One of my friends responded encouragingly, and made a sarcastic comment about being a short order cook.
Here was my response:
Hehe. My mom used to say, “This isn’t a restaurant. You can’t order food and have it magically appear. This is what’s for dinner. The kitchen is closed. No other food is coming out of it tonight.”
My line last night was, “Look, I go to work every day so I can earn money, then I used my own money to buy food, then I cooked and prepared it so that we’d have something to eat tonight. Maybe when you get older you’ll learn how to cook so that you can make dinners for yourself that you like, but most of the time, your dad and I make things that we don’t like as much as other things because we hope that you’ll be willing to eat it. [He seemed pretty surprised at that – it clearly had never occurred to him before.]
“For tonight, though, this is the only option you get for food, and it’s a heck of a lot more than a lot of other kids get. Not every kid is lucky enough to have grown ups in their lives who have jobs, earn money, and can buy food to make for them.
“So, you have two choices: You can either appreciate that someone has tried to make a nice meal for you and choke down a few bites of it so that you aren’t hungry later, or you can be hungry later. It’s entirely up to you. Missing a meal is not going to hurt you in any way.”

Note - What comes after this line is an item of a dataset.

{"formula": "strontium oxide (SrO₂)", "sg": "C2/c, No. 15", "case": "+2.25% [010]/[001] shear strain", "xc": "GGA-PBEsol", "remark": "doubtful: the differences between the cells may be largely numerical noise or rounding", "electron band mass [mₑ]": 1.02}
{"formula": "strontium magnesium selenide (SrMg₅Se₆)", "sg": "C2/m, No. 12", "xc": "r²SCAN", "electron band mass [mₑ]": 0.39}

Of course, that’s what prompted me getting yelled at by him, but so be it, I’m not backing down on this one. And I’m certainly not letting him think he got to me, either. When he yelled at me, I snorted and gave him a look. He stopped immediately.
We’ll be having a talk over the weekend about being more respectful of my feelings. It’s been a tough week – this wasn’t the first incident, unfortunately.
It’s so interesting to read this and to recall how incredibly unfazed I was at the time. I understood completely where Kiddo was coming from and could tell he was listening to me and absorbing what I said. He was upset and feeling powerless and hadn’t calmed down yet, so his immediate response wasn’t positive. But he was hearing me, and I knew with a consistent and calm approach over time his behavior would change. And, sure enough, it did.
With me. It changed with me. Because with me, he always knew what to expect. He knew I would love him no matter what, and that he could rely on me to speak to him honestly and respectfully. And he knew I meant what I said and it wouldn’t suddenly change without warning or reason. I was predictable, because I told him regularly exactly what to expect of me. That was calming for him.
Except, it was untrue. Because what I didn’t anticipate was how quickly or how badly things with his father might change, or that one of the times I saw Kiddo might be the last time, without me knowing.
I never said goodbye to him. I just disappeared from his life.
It was seven years ago when I saw him last. He’s 15 years old now. I have no idea what kind of man he’s turning into. It’s unlikely I ever will.
But I think of him often, and miss him, and regret that I had to disappear out of his life like I did.